[TASK TO CARRY OUT]
According to the text about acrylic paintings on paper, what size are the paintings unless otherwise noted?

All paintings are acrylic on paper, 44 x 30 inches
unless otherwise noted.

Scroll down for the paintings, click the images for larger views.



 


#2, February 2007


 


#3, February 2007.
 

 


#4, February 2007.

#5, February 2007.
 

 


#6, February 2007.
 

 


#7, February 2007
 

 


#8, February 2007

#9, February 2007
 

 


 

From my artist's talk at the preview of my exhibition "Fred Martin, Works of the 21st Century"
at Gallery DeNovo in Sun Valley, Idaho, February 15, 2007

A few notes about my work, and then if you would for you to ask me, tell me what you think…

And, to begin in a rather academic way (I have spent most of my daytime life as an academic… though for these last few years I have taught mostly at night—as I tell the students, “at night the trash of the day falls away and you can do something serious’)—yes, it’s in a rather academic way I want to talk to you here for a moment about the subject and medium, the form and content of my work.

First, the subject…
I have given most of the works titles—
Often the titles refer to the things or feelings or events I had that suggested the works in the first place. These things, usually, we call the subject, as in, here, an Easter Lily, a mountain, a bunch of grass or the story of Marsyas the satyr.

Then, the medium…
I use acrylic on paper—
I like to paint every night and nowadays very often early in the morning after the every night, and because I have new ideas to paint from almost every night, I need a new surface to paint on and canvas is too much bother to stretch and takes too much room to store. So, I use paper because I need to make a lot of paintings; and I use acrylic because it can be thin like a breath, can run with the beauty of oil stains in the sunshine of a rainy street, can be thick like the trunk of a tree or sensual like the skin of one’s lover.

[PROVIDED MATERIAL]
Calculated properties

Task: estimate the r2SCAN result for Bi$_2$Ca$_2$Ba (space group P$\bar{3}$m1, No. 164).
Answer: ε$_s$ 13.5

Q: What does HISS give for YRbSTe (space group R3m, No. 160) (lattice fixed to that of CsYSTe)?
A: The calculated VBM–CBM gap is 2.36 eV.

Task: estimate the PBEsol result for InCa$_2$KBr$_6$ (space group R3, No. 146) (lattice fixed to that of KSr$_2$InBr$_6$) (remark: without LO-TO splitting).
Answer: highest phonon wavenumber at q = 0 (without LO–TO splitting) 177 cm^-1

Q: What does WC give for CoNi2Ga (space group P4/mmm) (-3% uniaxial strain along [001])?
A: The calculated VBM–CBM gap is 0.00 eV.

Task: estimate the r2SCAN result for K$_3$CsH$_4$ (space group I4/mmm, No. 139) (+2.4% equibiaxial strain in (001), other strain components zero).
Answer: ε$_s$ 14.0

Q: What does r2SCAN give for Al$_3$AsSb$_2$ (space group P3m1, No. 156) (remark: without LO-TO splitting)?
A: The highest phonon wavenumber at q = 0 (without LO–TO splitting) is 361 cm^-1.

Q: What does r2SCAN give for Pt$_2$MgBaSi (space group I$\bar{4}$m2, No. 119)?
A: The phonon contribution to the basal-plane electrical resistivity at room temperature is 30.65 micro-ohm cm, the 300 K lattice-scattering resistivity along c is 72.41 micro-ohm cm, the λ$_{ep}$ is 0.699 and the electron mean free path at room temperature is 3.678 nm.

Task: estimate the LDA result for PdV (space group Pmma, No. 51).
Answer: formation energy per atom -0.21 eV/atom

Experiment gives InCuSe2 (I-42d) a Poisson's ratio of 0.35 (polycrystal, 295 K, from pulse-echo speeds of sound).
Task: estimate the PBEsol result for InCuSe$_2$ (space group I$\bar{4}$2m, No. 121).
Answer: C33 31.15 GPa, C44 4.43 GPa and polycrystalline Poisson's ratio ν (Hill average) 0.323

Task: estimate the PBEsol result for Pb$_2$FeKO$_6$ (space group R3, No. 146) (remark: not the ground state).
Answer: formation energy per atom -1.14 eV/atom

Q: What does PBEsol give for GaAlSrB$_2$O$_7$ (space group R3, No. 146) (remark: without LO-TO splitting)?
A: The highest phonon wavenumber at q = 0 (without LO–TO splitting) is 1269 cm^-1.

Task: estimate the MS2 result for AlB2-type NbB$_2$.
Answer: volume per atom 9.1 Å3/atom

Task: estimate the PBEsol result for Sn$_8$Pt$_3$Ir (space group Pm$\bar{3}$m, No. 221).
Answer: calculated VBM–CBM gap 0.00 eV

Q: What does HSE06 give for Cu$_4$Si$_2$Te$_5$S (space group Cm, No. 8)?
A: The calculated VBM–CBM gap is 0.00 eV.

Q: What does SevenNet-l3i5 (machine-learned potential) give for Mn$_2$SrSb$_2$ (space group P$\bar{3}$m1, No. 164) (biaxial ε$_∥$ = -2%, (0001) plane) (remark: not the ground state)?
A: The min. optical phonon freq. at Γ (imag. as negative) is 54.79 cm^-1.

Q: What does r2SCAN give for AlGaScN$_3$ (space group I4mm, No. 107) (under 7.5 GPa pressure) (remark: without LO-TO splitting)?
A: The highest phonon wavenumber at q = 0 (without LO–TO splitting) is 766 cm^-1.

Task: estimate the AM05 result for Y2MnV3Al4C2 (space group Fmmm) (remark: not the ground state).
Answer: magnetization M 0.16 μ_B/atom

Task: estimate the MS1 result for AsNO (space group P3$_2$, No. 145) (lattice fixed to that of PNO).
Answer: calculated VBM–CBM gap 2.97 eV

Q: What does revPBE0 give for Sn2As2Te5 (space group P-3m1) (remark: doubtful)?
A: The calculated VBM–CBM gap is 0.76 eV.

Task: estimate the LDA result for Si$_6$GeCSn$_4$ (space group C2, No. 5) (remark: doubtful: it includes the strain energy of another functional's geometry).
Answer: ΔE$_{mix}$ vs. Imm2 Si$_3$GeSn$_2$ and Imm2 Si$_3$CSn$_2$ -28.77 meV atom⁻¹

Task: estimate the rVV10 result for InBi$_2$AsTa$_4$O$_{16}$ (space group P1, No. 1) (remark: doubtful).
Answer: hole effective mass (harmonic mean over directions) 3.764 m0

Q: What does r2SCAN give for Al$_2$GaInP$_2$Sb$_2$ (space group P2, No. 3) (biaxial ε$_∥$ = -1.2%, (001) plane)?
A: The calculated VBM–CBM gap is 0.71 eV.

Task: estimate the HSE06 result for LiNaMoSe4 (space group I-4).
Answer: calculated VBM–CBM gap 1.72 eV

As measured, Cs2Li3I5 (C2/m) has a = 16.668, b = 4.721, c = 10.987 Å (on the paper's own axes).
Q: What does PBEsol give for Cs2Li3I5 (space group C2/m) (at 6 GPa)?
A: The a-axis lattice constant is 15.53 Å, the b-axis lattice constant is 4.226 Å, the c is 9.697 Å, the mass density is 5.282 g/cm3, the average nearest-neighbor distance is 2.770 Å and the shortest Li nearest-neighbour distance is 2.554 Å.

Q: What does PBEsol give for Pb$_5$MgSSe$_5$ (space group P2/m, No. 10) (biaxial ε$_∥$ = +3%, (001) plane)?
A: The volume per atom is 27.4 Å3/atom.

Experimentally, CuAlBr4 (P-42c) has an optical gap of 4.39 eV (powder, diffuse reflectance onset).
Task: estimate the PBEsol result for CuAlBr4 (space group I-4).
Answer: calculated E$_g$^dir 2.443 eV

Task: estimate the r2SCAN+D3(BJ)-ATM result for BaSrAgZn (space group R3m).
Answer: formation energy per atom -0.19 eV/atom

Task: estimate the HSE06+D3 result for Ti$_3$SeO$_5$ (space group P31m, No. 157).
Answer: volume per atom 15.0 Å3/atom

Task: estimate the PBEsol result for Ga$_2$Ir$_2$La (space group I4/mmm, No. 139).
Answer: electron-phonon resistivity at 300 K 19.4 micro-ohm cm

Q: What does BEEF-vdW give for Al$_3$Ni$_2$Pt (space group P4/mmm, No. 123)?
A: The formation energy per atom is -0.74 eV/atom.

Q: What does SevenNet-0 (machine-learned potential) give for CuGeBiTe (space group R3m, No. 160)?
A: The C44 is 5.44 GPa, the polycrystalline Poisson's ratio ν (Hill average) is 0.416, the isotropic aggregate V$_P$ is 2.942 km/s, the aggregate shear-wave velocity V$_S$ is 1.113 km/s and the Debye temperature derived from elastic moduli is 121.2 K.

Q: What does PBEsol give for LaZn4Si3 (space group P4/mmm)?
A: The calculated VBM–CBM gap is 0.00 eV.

[PROBLEM SOLUTION]
44 x 30 inches